* _Problem statement_
Copy out every statement listed under "Highlights" in the article record below on knowledge discovery for river water quality monitoring.

━━ Text for analysis

Elsevier

Ecological Informatics

Volume 26, Part 2, March 2015, Pages 127-139
Ecological Informatics

A knowledge discovery process for spatiotemporal data: Application to river water quality monitoring

https://doi.org/10.1016/j.ecoinf.2014.05.011Get rights and content

Highlights

  • We have presented a knowledge discovery process on hydrological data.

  • We have proposed an objective measure of validation.

  • We have applied a similarity measure to compare of patterns extracted.

Abstract

Rapid population growth and human activity (such as agriculture, industry, transports,…) development have increased vulnerability risk for water resources. Due to the complexity of natural processes and the numerous interactions between hydro-systems and human pressures, water quality is difficult to be quantified. In this context, we present a knowledge discovery process applied to hydrological data. To achieve this objective, we combine successive methods to extract knowledge on data collected at stations located along several rivers. Firstly, data is pre-processed in order to obtain different spatial proximities. Later, we apply a standard algorithm to extract sequential patterns. Finally we propose a combination of two techniques (1) to filter patterns based on interest measure, and; (2) to group and present them graphically, to help the experts. Such elements can be used to assess spatialized indicators to assist the interpretation of ecological and river monitoring pressure data.

━━━━
━━ Supplied information

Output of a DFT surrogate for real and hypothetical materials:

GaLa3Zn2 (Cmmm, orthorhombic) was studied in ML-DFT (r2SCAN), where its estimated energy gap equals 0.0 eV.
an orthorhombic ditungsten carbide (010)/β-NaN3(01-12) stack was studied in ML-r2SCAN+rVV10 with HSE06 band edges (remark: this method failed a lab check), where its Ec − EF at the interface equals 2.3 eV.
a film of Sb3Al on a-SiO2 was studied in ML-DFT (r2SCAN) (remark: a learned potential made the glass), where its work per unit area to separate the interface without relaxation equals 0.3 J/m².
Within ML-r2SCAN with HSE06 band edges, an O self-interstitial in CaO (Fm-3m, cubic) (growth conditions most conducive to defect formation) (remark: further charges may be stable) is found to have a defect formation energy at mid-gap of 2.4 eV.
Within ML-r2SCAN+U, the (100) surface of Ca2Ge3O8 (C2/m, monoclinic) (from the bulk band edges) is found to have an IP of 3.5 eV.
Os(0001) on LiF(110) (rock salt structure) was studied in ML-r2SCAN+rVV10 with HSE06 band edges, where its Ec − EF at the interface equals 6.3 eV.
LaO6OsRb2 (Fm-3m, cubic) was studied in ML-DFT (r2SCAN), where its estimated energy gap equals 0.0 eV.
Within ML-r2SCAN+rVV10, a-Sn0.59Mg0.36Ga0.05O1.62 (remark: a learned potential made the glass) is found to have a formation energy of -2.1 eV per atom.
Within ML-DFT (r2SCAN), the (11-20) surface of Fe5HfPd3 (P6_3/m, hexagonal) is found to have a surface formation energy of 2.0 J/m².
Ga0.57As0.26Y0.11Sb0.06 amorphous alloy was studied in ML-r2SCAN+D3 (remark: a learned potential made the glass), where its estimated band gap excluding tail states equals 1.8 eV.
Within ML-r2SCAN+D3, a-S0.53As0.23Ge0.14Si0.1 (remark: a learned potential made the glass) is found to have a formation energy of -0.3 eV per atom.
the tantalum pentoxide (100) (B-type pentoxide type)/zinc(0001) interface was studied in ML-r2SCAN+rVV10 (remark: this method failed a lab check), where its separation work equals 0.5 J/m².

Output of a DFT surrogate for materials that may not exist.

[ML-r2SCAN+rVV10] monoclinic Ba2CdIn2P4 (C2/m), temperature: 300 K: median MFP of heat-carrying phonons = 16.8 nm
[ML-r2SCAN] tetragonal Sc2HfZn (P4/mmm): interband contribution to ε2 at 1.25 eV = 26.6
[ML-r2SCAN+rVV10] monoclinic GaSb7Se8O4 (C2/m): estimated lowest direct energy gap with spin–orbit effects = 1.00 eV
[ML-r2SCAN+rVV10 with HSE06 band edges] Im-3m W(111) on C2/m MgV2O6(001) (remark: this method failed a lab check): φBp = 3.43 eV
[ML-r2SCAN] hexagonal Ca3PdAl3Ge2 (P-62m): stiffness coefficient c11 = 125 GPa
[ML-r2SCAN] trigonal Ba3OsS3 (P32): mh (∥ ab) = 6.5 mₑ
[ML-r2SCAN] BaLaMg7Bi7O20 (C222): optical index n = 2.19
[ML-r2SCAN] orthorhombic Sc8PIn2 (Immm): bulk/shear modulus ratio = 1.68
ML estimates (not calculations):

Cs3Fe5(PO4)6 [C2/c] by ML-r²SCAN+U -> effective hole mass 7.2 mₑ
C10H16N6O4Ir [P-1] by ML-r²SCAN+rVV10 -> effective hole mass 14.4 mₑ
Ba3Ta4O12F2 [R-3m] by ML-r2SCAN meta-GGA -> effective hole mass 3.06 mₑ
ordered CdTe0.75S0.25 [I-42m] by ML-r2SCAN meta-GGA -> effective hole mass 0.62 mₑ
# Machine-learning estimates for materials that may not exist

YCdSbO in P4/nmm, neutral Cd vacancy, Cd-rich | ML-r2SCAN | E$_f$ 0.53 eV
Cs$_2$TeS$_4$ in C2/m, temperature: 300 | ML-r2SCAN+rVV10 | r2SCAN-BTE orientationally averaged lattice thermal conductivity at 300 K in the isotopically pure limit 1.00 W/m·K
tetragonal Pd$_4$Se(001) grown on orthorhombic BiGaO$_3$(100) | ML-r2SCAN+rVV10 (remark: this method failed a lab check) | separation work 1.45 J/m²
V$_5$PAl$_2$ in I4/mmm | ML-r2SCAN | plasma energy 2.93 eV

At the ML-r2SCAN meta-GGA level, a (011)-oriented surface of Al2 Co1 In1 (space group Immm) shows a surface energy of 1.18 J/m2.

━━━━

* _Task response_
- We have presented a knowledge discovery process on hydrological data.
- We have proposed an objective measure of validation.
- We have applied a similarity measure to compare of patterns extracted.